There are two main reasons why litigation finance has become highly popular. One is the possibility of private equity-like returns of 20 percent or more – not to be sniffed at in today’s environment. Two is that it is a highly distinctive area of investment that fits well with portfolio diversification objectives.
As a result, strong growth is being experienced. In its early days, funders would typically only back single cases. These days, more and more funders are taking a portfolio approach – backing multiple cases and putting a larger quantum of capital to work as a result. Other ways are also being found to deploy capital, including lending directly to law firms to enable them to fund cases and build their books, as well as financing spinouts from law firms where start-up capital is required to establish litigation finance boutiques.
According to Macfarlanes’ litigation finance specialists, there is very significant appetite from investors with deep pockets including large asset managers, high-net-worth individuals and sovereign wealth funds. They noted that, three or four years ago, single cases proceeding through London’s High Court would involve financing of up to £5 million ($6.0 million; €5.9 million); today, that figure has risen to around £40 million. While the published worth of the UK litigation finance market overall is £2 billion-£2.5 billion, Macfarlanes believes this is only the tip of the iceberg in reality.

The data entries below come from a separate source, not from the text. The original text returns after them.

Calculated properties

Ta<sub>2</sub>VO<sub>6</sub> (P-31m), neutral vanadium self-interstitial, calculated in a cell of 27 atoms by PBEsol (remark: doubtful: the moment doesn't fit the electron count, so bands are partly filled on this k-mesh) => total spin moment m<sub>s</sub> of the cell 5.619 Bohr magnetons, max. atomic spin moment m<sub>s</sub> 2.027 Bohr magnetons
RaCuB<sub>2</sub>O<sub>5</sub> (C2) by HSE06 (remark: doubtful) => calculated max. energy gap near E<sub>F</sub> 3.859 eV
TiNbRh6In4 (I4/mmm) by HSE12s => volume per atom 16.1 Å³ per atom
BaCuGa<sub>2</sub> (Cmcm), (001) surface, thickness t = 7.1 Å by r2SCAN+D3(BJ)-ATM => DOS near E<sub>F</sub> (about ±0.2 eV) 0.769 states/eV per atom
HfZrTi<sub>2</sub>N<sub>4</sub> (P4/mmm), Ge atom occupying a Ti lattice site (Ge<sub>Ti</sub>), 1-in-8 replacement by HSE06 => substitution energy E<sub>sub</sub> 5.49 eV
Zr<sub>3</sub>Co<sub>2</sub>Cu<sub>3</sub> (P-62m), (10-10) surface, thickness t = 11.3 Å by PBEsol => DOS near E<sub>F</sub> (about ±0.2 eV) 0.810 states/eV per atom
scheelite-type calcium molybdate, (001) surface, thickness t = 8.5 Å by CHGNet 0.3.0 (machine-learned potential) => surface energy γ 0.28 J/m2
Fe5Ni (C2/m) by EAM (force field) (remark: not the ground state) => lowest optical phonon frequency at Γ (imaginary shown as negative) 17.11 cm^-1
Zr<sub>4</sub>PtGa (P4/mcc) by OFR2 => DOS near E<sub>F</sub> (about ±0.4 eV) 1.222 states/eV per atom
ScNbCo2 (P4/mmm) by PET-OMat-S (machine-learned potential) => elastic modulus C<sub>44</sub> 60.18 GPa, Poisson's ratio ν<sub>H</sub> in the Hill approximation 0.283, polycrystalline longitudinal sound velocity 5.362 km/s, transverse wave speed c<sub>T</sub> in a polycrystalline solid 2.951 km/s, θ<sub>D</sub>^el 395.2 K
Ga4Al3N7 (Cm), B substituting for Ga (site 4 of 4), 1 in 8 by GAM (remark: doubtful: it includes the strain energy of another functional's geometry) => substitution energy E<sub>sub</sub> 0.73 eV
karrooite (magnesium dititanate) (Cmcm), P atom occupying an O lattice site (P<sub>O</sub>) (next to 1 Mg and 3 Ti), 1-in-30 replacement by SevenNet-l3i5 (machine-learned potential) => substitution energy E<sub>sub</sub> 6.58 eV
CaMgYZn (P4mm), (110) surface, 10.1 Å film by r2SCAN+SOC (remark: doubtful: it includes the strain energy of another functional's geometry) => surface energy γ 0.83 J/m2
Pd<sub>4</sub>NiCuSn<sub>2</sub> (Pmmm), neutral Pd on the Sn site (Pd<sub>Sn</sub>), calculated in a cell of 32 atoms by r2SCAN+SOC (remark: doubtful: the average over energy may be far from the value at the Fermi level itself, and can even change the other way) => DOS near E<sub>F</sub> (about ±0.4 eV) 0.452 states/eV per atom
SnSi<sub>2</sub>N<sub>4</sub> (Pm), Sb atom occupying a Si lattice site (Sb<sub>Si</sub>) (site 3 of 4), 1-in-8 replacement by r²SCAN => total spin moment m<sub>s</sub> of the cell 0.999 Bohr magnetons, max. atomic spin moment m<sub>s</sub> 0.325 Bohr magnetons
K2InBiCl6 (R3) by r²SCAN => lattice constant a 7.718 angstrom, c 19.80 angstrom
BeCdSSe (P3m1) by PBEsol+D3(BJ) => direction-averaged hole mass m<sub>h</sub> (harmonic mean) 0.345 m_0
Ca2RhAgN (P4/mmm) by TM => DOS near E<sub>F</sub> (about ±0.4 eV) 0.391 states/eV per atom
Hf<sub>2</sub>Zr<sub>2</sub>SiC<sub>2</sub> (Cmcm) by AM05 (remark: doubtful: it includes the strain energy of another functional's geometry) => ΔE<sub>f</sub> -0.84 eV per atom
InAl<sub>3</sub>P<sub>3</sub>As (Pmm2), neutral As self-interstitial (As<sub>i</sub>), calculated in a cell of 32 atoms by r²SCAN => max. displacement of host atoms 2.358 angstrom
TiRuSi (Pnma) by PET-OMat-S (machine-learned potential) => volume per atom 14.6 Å³ per atom [experiment: TiRuSi (Ima2): volume 14.16 Å³/atom (diffraction)]
BaMnPtO<sub>6</sub> (P312), (11-20) surface, thickness t = 10.2 Å by HSE06 => electron affinity (EA) 5.48 eV
Bi<sub>3</sub>SbGa<sub>2</sub>Te<sub>9</sub> (Cm), 2D slab, 2-layer slab by HSE06 => calculated smallest direct gap 0.920 eV
SnGe2STe2 (Pm), In substituting for Sn (next to 3 S and 3 Te), 1 in 4 by LDA => calculated max. energy gap near E<sub>F</sub> 0.658 eV, calculated gap between the highest occupied and lowest unoccupied levels 0.000 eV
ZrTiS4 (P2/m), sheet, 1 layer by r²SCAN (remark: doubtful) => effective mass of electrons 0.49 m_0
LiNbO3-type lithium tantalate, Zn atom occupying a Ta lattice site (Zn<sub>Ta</sub>), 1-in-8 replacement by TASK => total spin moment m<sub>s</sub> of the cell 2.999 Bohr magnetons, max. atomic spin moment m<sub>s</sub> 0.744 Bohr magnetons
TaNb<sub>2</sub>Mo<sub>3</sub> (Cmmm), Mn atom occupying a Mo lattice site (Mn<sub>Mo</sub>) (next to 4 Mo and 4 Nb), 1-in-12 replacement by r²SCAN => lattice constant a 3.208 angstrom, b-axis length 4.612 angstrom, c 13.37 angstrom, ⟨d⟩ from the doped site to its 8 NNs 2.752 angstrom, volumetric strain based on volume per atom -1.062 %
WPd2 (Immm) by EAM (force field) (remark: without LO-TO splitting) => highest phonon wavenumber at q = 0 (without LO–TO splitting) 166 cm^-1
VRh<sub>3</sub> (Pm-3m), Ti atom occupying a vanadium lattice site (Ti<sub>V</sub>), Ti doping level: 12.5% by HSE06 => DOS near E<sub>F</sub> (about ±0.4 eV) 0.423 states/eV per atom
Sc<sub>6</sub>IrAg<sub>5</sub> (C2/m), neutral Ir on the Ag site (Ir<sub>Ag</sub>) (site 2 of 3), calculated in a cell of 36 atoms by r²SCAN => mean outward NN displacement Δr around the defect -0.040 angstrom, max. displacement of host atoms 0.151 angstrom
GeSi<sub>7</sub> (C2/m), neutral Si self-interstitial (Si<sub>i</sub>), calculated in a cell of 48 atoms by HSE06 => calculated gap between the highest occupied and lowest unoccupied levels 0.000 eV
μ-Nb<sub>7</sub>Fe<sub>6</sub> by r2SCAN+rVV10 => total magnetic moment per atom 0.96 μB per atom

The legal cases being financed range through the likes of competition cases, fraud and insolvency, divorces, intellectual property claims and professional negligence. An interesting area that is also seeing growth is the secondary market, where a case needs more capital than that provided by the original funder to proceed further – where that original funder declines further involvement, a different financier may then step in.
While this growth speaks to a market in rude health, there are a couple of reasons for caution. One is the prospect of greater regulatory scrutiny. It was back in 2009 that light-touch regulation was first introduced to the UK’s litigation finance market. Part of this was the formation of an industry association with a voluntary code of conduct. But there is a question mark over whether simply asking financiers to adhere to a code of conduct provides investors with sufficient comfort. No one is expecting a heavy hand anytime soon – but nor can the status quo be taken for granted.
The other aspect worth considering is the degree of risk an investor is prepared to tolerate. As mentioned earlier, a failed case means no return – but, in addition to that, could also mean paying at least some of the costs of the other party. While litigation financiers are keen to stress that they will only take on the most winnable cases, the Macfarlanes lawyers pointed out that there’s no such thing as a slam dunk. And you also have the “judge variable” to take into account – the possibility that a given judge will come to an unexpected verdict.
A betting person would probably predict further strong growth for the litigation finance market. But it’s worth bearing in mind that a bet is precisely what predicting legal outcomes boils down to.